April 8th, 2009
Student Loan Monthly Payments? Sallie Mae’s New Loan
One of the biggest draws for student loans is the fact that you don’t pay until after you graduate. This allowed poor college students breathe a bit more easily while working part-time jobs and struggling to make ends meet. Sallie Mae has introduced new terms on their private loans that requires monthly interest payments while students are still in school. While this definitely helps to lower the total amount of interest paid on the loan, the additional requirements and the monthly payments may make this loan less appealing.
Reducing Default Rates on Student Loans
With student-loan default rates climbing lately, Sallie Mae is trying to get creative. Other lenders have made noise about creating similar new loans. The repayment period is also being cut down from the industry standard of 15 to 25 years to under 15, sometimes as low as 5. Forbearance restrictions have been re-upped as well, leaving us to wonder exactly what constitutes ’serious financial hardship’ (as opposed to regular, old financial hardship).
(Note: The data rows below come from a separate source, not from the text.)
First-principles data

crystal; space group; case; method; remark; E_form [eV]
Pt3RuZr2Si4; P-4m2, no. 115; neutral point defect Ru_Pt (4-fold site), 30-site supercell, all Δμ = 0 relative to the elemental phases; r2SCAN+D3(BJ)-ATM; -; 1.1
Cu3PdLa2As4; P-4m2, no. 115; neutral point defect O_i, 30-site supercell, all Δμ = 0 relative to the elemental phases; SevenNet-0 (machine-learned potential); -; -2.0
InPd14Zr; P4/mmm, no. 123; neutral point defect In_Pd (site 3 of 5), 32-site supercell, all Δμ = 0 relative to the elemental phases; LDA; doubtful: it includes the strain energy of another functional's geometry; -2.0
Ga3In2AsSb4; Cm, no. 8; neutral point defect Ga_In (next to 3 As and 1 Sb), 30-site supercell, all Δμ = 0 relative to the elemental phases; r2SCAN; -; 0.1
Li2RbSbSe4; I-42m, no. 121; neutral point defect Kr_i, 64-site supercell, all Δμ = 0 relative to the elemental phases; HSE06; doubtful: it includes the strain energy of another functional's geometry; 1.5
Ga4N2PAs; Cm; neutral N-on-P antisite, 32-atom cell, from the pure elements; HSE06; doubtful: it includes the strain energy of another functional's geometry; 0.1
CoRuSrO6; P312, no. 149; neutral point defect H_i, 27-site supercell, all Δμ = 0 relative to the elemental phases; PBEsol; -; -1.1
Mg3Y3PdCuGa; P3; neutral Ga-on-Mg antisite, 27-atom cell, from the pure elements; r2SCAN; -; -0.8
TaZr2S6; -; neutral point defect V_S (next to 2 Ta and 1 Zr) in a sheet, 27-site supercell, all Δμ = 0 relative to the elemental phases; PET-MAD-S 1.6 (machine-learned potential); -; 2.7
In4CuAg; Cccm, no. 66; neutral point defect V_In (site 1 of 2), 36-site supercell, all Δμ = 0 relative to the elemental phases; r2SCAN; -; 0.7
Cs2CaSe2; C2/c; neutral O interstitial, 30-atom cell, from the pure elements; N12; doubtful: it includes the strain energy of another functional's geometry; -1.4
La2GeS5; Pbam; neutral Li interstitial, 32-atom cell, from the pure elements; r2SCAN+rVV10; doubtful: a reported test of magnetic order or of stability may not show what is said of it; -1.7
BiPt9Hf2; P4/mmm, no. 123; neutral point defect V_Pt (site 3 of 4), 24-site supercell, all Δμ = 0 relative to the elemental phases; OFR2; doubtful: it includes the strain energy of another functional's geometry; 2.1
Cd6HgS5Se2; R3m; neutral Cd vacancy (site 6 of 6), 42-atom cell, from the pure elements; PET-MAD-S 1.6+D3(BJ) (machine-learned potential); -; 4.2
Sr2H3B5O11; C2; neutral B vacancy (site 1 of 3), 42-atom cell, from the pure elements; PBEsol; -; 11.0
Ga4P3As; Pm, no. 6; neutral point defect As_i, 32-site supercell, all Δμ = 0 relative to the elemental phases; HSE06; doubtful: it includes the strain energy of another functional's geometry; 4.3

With r²SCAN, we obtain for delafossite copper(I) aluminate in R3̄m, No. 166 a cell volume per atom of 9.9 A^3/atom. In the lab, it shows a volume of 10.04 Å³/atom (diffraction).
Calculations on Ba₂TeSe in P4/mmm, No. 123 with PBEsol yield a cell volume per atom of 38.7 A^3/atom.
Calculations on pyrite-type rhodium diselenide with PET-OMAD-S (machine-learned potential) yield a cell volume per atom of 17.9 A^3/atom. When RhSe2 (Pa-3) is measured, the volume is 17.84 Å³/atom (diffraction).
With r²SCAN, we obtain for body-centered cubic metallic lithium ((001) biaxial strain, ε = -0.8%) a cell volume per atom of 21.1 A^3/atom. In the lab, unstrained Li (Im-3m) shows a volume of 21.63 Å³/atom (293 K, diffraction).
Calculations on rock-salt magnesia with PBE yield a cell volume per atom of 9.6 A^3/atom. Experiment gives it a volume of 9.34 Å³/atom (diffraction).
With PBEsol, we obtain for InAlSi in F-43m a cell volume per atom of 21.6 A^3/atom.
Calculations on TiZr₃N₄ in Pm3̄m, No. 221 with PBEsol yield a cell volume per atom of 11.3 A^3/atom.
With PBE, we obtain for CaBaS₂ in P4/mmm, No. 123 a cell volume per atom of 28.9 A^3/atom.
With PBEsol, we obtain for Nb₃HfN₄ in P6̄m2, No. 187 a cell volume per atom of 10.7 A^3/atom.
Calculations on lutecium in P6₃/mmc, No. 194 (under 4 GPa pressure) with PBEsol yield a cell volume per atom of 25.6 A^3/atom. In experiments on Lu (P63/mmc) at ambient pressure, the volume is 29.50 Å³/atom (diffraction).
With PBEsol+D3(BJ), we obtain for Al₂BAs₃ in I4̄m2, No. 119 ((110) biaxial strain, ε = -1%) a cell volume per atom of 19.2 A^3/atom.
With PET-OMat-S (machine-learned potential), we obtain for Si₃NbN₄ in Pm3̄m, No. 221 a cell volume per atom of 10.2 A^3/atom.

This change affects Sallie Mae’s private loans. Those with loans out already should be advised that this change has gone into effect, so you’ll be starting to make those monthly payments very soon, if you haven’t already.
Pros and Cons of the New Plan
Monthly installments on interest lower the total amount paid over the term a full 40% in many cases. This is huge, but there’s a little catch. Students who rely heavily (or completely) on loans may actually need to borrow more money to be able to make these payments. Exactly how much depends on the size of the original loans and other factor, but it seems like this would cancel out much of the benefit of this new plan.
The tougher restrictions on loans, the monthly payments, the shorter term–all of these will hopefully encourage more responsible borrowing. The lenders have been forced to become more responsible, thanks to the current credit crisis. It’s the borrower’s turn.